Thank you guys! I did search but did not find in past threads - I knew it should have been covered!

Now I know :)

nuevojefe

11:54 pm on Dec 21, 2004 (gmt 0)

WebmasterWorld Senior Member 10+ Year Member



your_store,

That's because you weren't being lazy and actually contributed a resource to back it up. ;-)

thx BTW.

Critter

8:32 pm on Dec 25, 2004 (gmt 0)

10+ Year Member



Indeed, proximity is the answer. The search words you enter are seperated by the stop word in one search, and not in the other. That makes Google look for the words with one separating word in once case and right next to each other in the other case, respectively.

To prove that Google still ignores the stop word you can enter another stop word in its place. For example, if you entered "search1 for search2" try "search1 to search2" and you'll see the results are the same.

soapystar

9:26 pm on Dec 25, 2004 (gmt 0)

WebmasterWorld Senior Member 10+ Year Member



different results for me with different stop words.......

Critter

10:16 pm on Dec 25, 2004 (gmt 0)

10+ Year Member



Your computer's broken. :)

Seriously, you're probably just hitting different data centers for each query.

soapystar

8:32 am on Dec 26, 2004 (gmt 0)

WebmasterWorld Senior Member 10+ Year Member



Critter......

or maybe Googles broke?..... :)
...actually you're right..this morning i get the same results for different stop words.....

Oliver Henniges

9:47 pm on Dec 26, 2004 (gmt 0)

WebmasterWorld Senior Member 10+ Year Member



I hope not too much OT but let me add that stop-words play a significant role in semantic analysis (e.g. google for LSI = Latent semantic indexing or phrases like 'cosine value of lexical similarity') and there are a number of interesting threads on that within webmaserworld.

Although in the basic papers it also says that stopwords are those ignored from calculation, of course they do indeed influence factors like proximity, number of words and so on.

We should also expect that lexical analysis of websites has been drive much farther meanwhile, and that the role of stopwords may have been included in the algos in a manner far beyond mere statistical analysis.

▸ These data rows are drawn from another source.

Calculated properties

Formula	Symmetry	Case	Theory	Remark	net magnetization [μB/atom]
ordered CuBr$_{0.5}$Cl$_{1.5}$	Pm, #6	-	optB88-vdW	-	0.0
CuNiO2	-	(100) film, about 7 Å thick (on the ordered crystal's own axes)	r²SCAN	-	0.5
Eu2RuH6	Fm-3m	-	PBEsol	-	1.6
Co$_4$TaTi$_5$	P4/mmm, #123	(110)-oriented surface, slab thickness = 8.3 Å	r²SCAN	doubtful	0.1
CoHfInNi	F-43m, #216	(110)-oriented surface, slab thickness = 8.7 Å	HSEsol	-	0.3
TiMn2Ga3	-	(100) film, about 8 Å thick ({110} on the underlying tetragonal axes)	PBEsol	doubtful	0.8
AmClO	P4/nmm, #129	-	PBEsol	-	2.0
TbCuSb2	P4/nmm	(101) surface, 7.8 Å film	PBEsol	-	1.5
FeCoSn4	I422	-	PBEsol	-	0.2
FePt$_2$W	I4/mmm, #139	(100)-oriented surface, slab thickness = 3.8 Å	HSE06	-	0.8
FePdRh	P4/nmm, #129	(110)-oriented surface, slab thickness = 7.6 Å	PBEsol	-	1.2
Co3Si	Pmmn	-	HSE06	-	1.2
MnPtSe$_4$	C2/m, #12	ultrathin sheet, 1 ML	LDA	not the ground state	0.5
FeGeMn$_2$	-	slab cut parallel to the (110) plane, thickness ≈ 8 Å	HSE06	-	2.5
CaCoF$_4$	I4$_1$/a, #88	(001)-oriented surface, slab thickness = 5.5 Å	LDA	-	0.5
AlF$_5$V	Immm, #71	-	HSEsol	-	0.4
DFT results

r²SCAN+rVV10 gives NbRhGe (F-43m) (temperature: 300, grain: 20) a lattice thermal conductivity along c at 300 K by the Boltzmann equation in r2SCAN of 36.41 W/(m K).
r²SCAN+U gives KCuO2 (Pmmm) a shear modulus of 31.4 GPa and a Young's modulus of 80.7 GPa.
an index that was given by hand gives Zr5Si3O (P6_3/mcm) (gap: HSE06) (remark: with an index that was given by hand) a mask's difference in best focus between two pitches of 11.8 nm, a thickness for an optical density of 3 at 193 nm of 46 nm, a contrast of the mask's dense lines of 91.9 %, a film's refractive index n at 193 nm of 1.19 and a film's extinction coefficient k at 193 nm of 2.38.
r²SCAN+rVV10 predicts that the (001) face of Sc3Ir (Cmcm) has a work function of 3.0 eV.
r²SCAN predicts that Zr4Ru7As6 (Im-3m) has an energy of formation of -0.8 eV per atom.
r²SCAN gives the (321) face of Rh3Ga7 (Im-3m) a surface energy of 1.1 J/m².
r²SCAN+rVV10 gives A15 Nb3Bi a density of 10.63 g/cm³, an energy above competing phases of -27 meV/atom, a cohesive energy of 5.75 eV/atom and a states at Fermi level of 0.31 per eV per atom.
r²SCAN+rVV10 predicts that Ta10Sb5As2I (Pm) has a net moment of 0.0 μB per atom.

DFT results

| Crystal | Space group | Functional | Mean Bader basin volume (Ba) [Å³] | Mean Bader basin volume (C) [Å³] | Mean Bader basin volume (N) [Å³] | Mean Bader basin volume (F) [Å³] |
|---|---|---|---|---|---|---|
| Ba2(CN2)F2 | P-3m1 | DFT (r2SCAN) | 25.8 | 8.8 | 21.5 | 16.5 |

DFT results

Formula & Symmetry & experiment & Functional & ΔH_f [eV per atom] \\
\hline
Fe1 La1 O6 Sn1 Sr1 & Pc & - & HSE06 & -2.48 \\
Ta2 Ti1 & P4₂/mnm & - & r2SCAN & 0.04 \\
Ag2 Ga2 Se3 Te1 & C2 & - & r2SCAN & -0.48 \\
Ni2 Te1 & P3̄m1 & - & r²SCAN+rVV10 & -0.12 \\
C8 Rb1 & Fddd & formation enthalpy -11.6 kcal/mol (298 K) & r2SCAN & -0.06 \\
Be1 N2 Zr4 & Cmcm & - & r2SCAN & -1.24 \\
Ag2HgGeTeSe3 & Cm & - & r²SCAN+rVV10 & -0.18 \\
KCrUO6(NO3) & P21/c & - & r2SCAN & -1.96 \\
Bi4Te5Se & C2/m & - & r²SCAN+rVV10 & -0.20 \\
B2 Nb3 & P4/mbm & - & r²SCAN+rVV10 & -0.73 \\
Au5 Ba1 Ga3 & Cmcm & - & r2SCAN & -0.45 \\
monoclinic Dy₂O₃ & C2/m & Dy2O3 (Ia-3): formation enthalpy -1863.1 kJ/mol (298 K) & r2SCAN & -3.88 \\
Ho1 O4 P1 & I4₁/amd & formation enthalpy -1972 kJ/mol (powder, 298.15 K, oxide-melt solution calorimetry) & HSE06 & -3.20 \\
Ga1 La3 Ni1 & C2/m & - & r2SCAN & -0.38 \\
spinel ZnSc₂S₄ & - & - & r²SCAN+rVV10 & -1.86 \\
Ba8 Bi8 In8 O48 Pd1 Sr7 & P1 & - & B3LYP & -1.91 \\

But wherever todays state of research may be located, it should be quite clear that an algorithmic analysis of stopwords reveals excellent means to decide natural language texts from spam. If you contribute a very helpful and interesting page on a given topic to the web, your major keywords are quite likely to come up with all sorts of combinations of stopwords and secondary keywords, which means apart from all differences in the given search queries your interesting page is expected to be top in most cases.

Whoa

4:23 pm on Dec 27, 2004 (gmt 0)

10+ Year Member




I think Google needs to use stop words more intelligently; I'm sure it's just a matter of time. Or maybe they will just come out with a better language - Googlish perhaps.

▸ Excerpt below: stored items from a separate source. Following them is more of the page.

DFT results

amorphous InGaZnO4 of low density (4.75 g/cm³), Ga atom (bonded to 4 O; 3.55 Å from the defect) at interstitial H (charge -1; as H on metal; nearest metals In at 1.7 Å, Zn at 2.8 Å, Ga at 3.6 Å and Ga at 3.8 Å) by r²SCAN (remark: such values missed their lab check; a learned potential made the glass; usually not the lowest form at this charge) -> ⁷¹Ga C_Q 24.1 MHz, electric field gradient asymmetry parameter 0.50
low-cristobalite SiO2 (101) facet terminated by single silanols at 4.9/nm², C atom (in a molecule with no bond to the surface; bonded to 3 H and Si; one of 3 alike) of intact adsorbed SiMe3(OEt), surface concentration Γ = 0.61 nm⁻² by HSE06 ΔSCF on r2SCAN+rVV10 geometries (remark: its lab check passed, but had no case like this) -> EB(C 1s) (adsorbate-free surface E_vac = 0, calibrated to one experimental line) 289.70 eV
aqueous [TiOF(OH)3]²⁻, distorted square pyramidal, singlet by B3LYP-D4/C-PCM with no outer waters -> O-H bond distance (most positive H) 0.968 Å, zero-point vibrational energy (ZPVE) 109.4 kJ/mol, number of atoms coordinated to Ti 5
non-polar orthorhombic (Pbcn) HfO2 with Ba on 3.12% of the cation sites and compensating vacancies on 1.56% of the O sites, clamped to the polar phase's (001) plane at 0% biaxial strain, in its own lowest orientation, one quasi-random Hf31BaO63 cell by r2SCAN+rVV10 -> CN_eff(Ba) 6.1, mean interatomic distance from Ba to its bonded neighbors 2.593 Å, CN_eff(Hf) 5.8, mean interatomic distance from Hf to its bonded neighbors 2.087 Å, CN_eff(O) 2.9, mean interatomic distance from O to its bonded neighbors 2.089 Å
Simulation summary

[PBEsol] CdCu2MgO4 [Pm, monoclinic] (remark: doubtful: the cell may not be fully relaxed): mean distance to the nearest neighbour = 1.970 Å, shortest distance from Mg to its first shell of neighbours = 1.976 Å, longest distance from Mg to its first shell of neighbours = 1.995 Å
[PBEsol] Fe2InRh3 [P-3m1, trigonal], +1% biaxial strain in the (11-20) plane, other dimensions held: mean distance to the nearest neighbour = 2.589 Å, shortest distance from Rh to its first shell of neighbours = 2.553 Å, longest distance from Rh to its first shell of neighbours = 3.242 Å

I will be impressed when my site that lists venture capital firms in Illinois stops showing up when people query Google to find the "capital of Illinois" (it's Springfield by the way).

That "of" in front of Illinois should lead Google not to show my pages, but it doesn't do that yet. Understandably, "Illinois capital" would be tough to discern the true intent of the searcher.

Critter

12:38 am on Dec 28, 2004 (gmt 0)

10+ Year Member



Or a company named "Lotsa" 'Capital of Illinois'

:)